Though it attracted considerably less media attention than his comments on foreign policy, the need to maintain the US’s business competitiveness was a prominent tenet of George Bush’s state-of-the-union address on January 31.
Addressing Congress, the president stressed the urgency of making permanent a temporary R&D tax break for US companies that expired at the end of 2005. The White House-sponsored American Competitiveness Initiative would offer, in fiscal year 2007, $4.6bn to fund the tax credit, $380m to improve mathematics and science instruction in high schools, and $910m to increase funding for government research projects.
Soon after the speech, Mr Bush was on the road and continuing to ram home the point.
“Congress needs to understand that nations like China and India and Japan and Korea and Canada all offer tax incentives that are permanent,” the president told employees at the Minnesota headquarters of industrial group 3M two days later. “We live in a competitive world. We want to be leader in this world.”

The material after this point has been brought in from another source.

DFT results

- chalcopyrite ZnGeP2: evGW0 calculated band gap 2.07 eV [experimental value: band gap 2.2 eV]
- LuSeF (Pnma): r2SCAN+rVV10 ΔHf -3.14 eV per atom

For the moment, the US is the clear leader of the knowledge economy – although, with Asia nipping at its heels, it is unclear how much longer that will be the case. The US cannot afford to be complacent about innovation, R&D and competitiveness; it will have to fight to retain its crown.
Congress, which is considering bills that would extend the R&D tax credit for one year, should make it permanent as soon as possible and give budgetary priority to competitiveness-boosting initiatives.
Europe, however, will need to fight even harder to avoid drifting to a distant third place. To date, EU leaders have shown little will to back up their fighting words with hard cash and tangible solutions.
As for which contender has the best chance of knocking the US out of first place, the smart money is on Asia.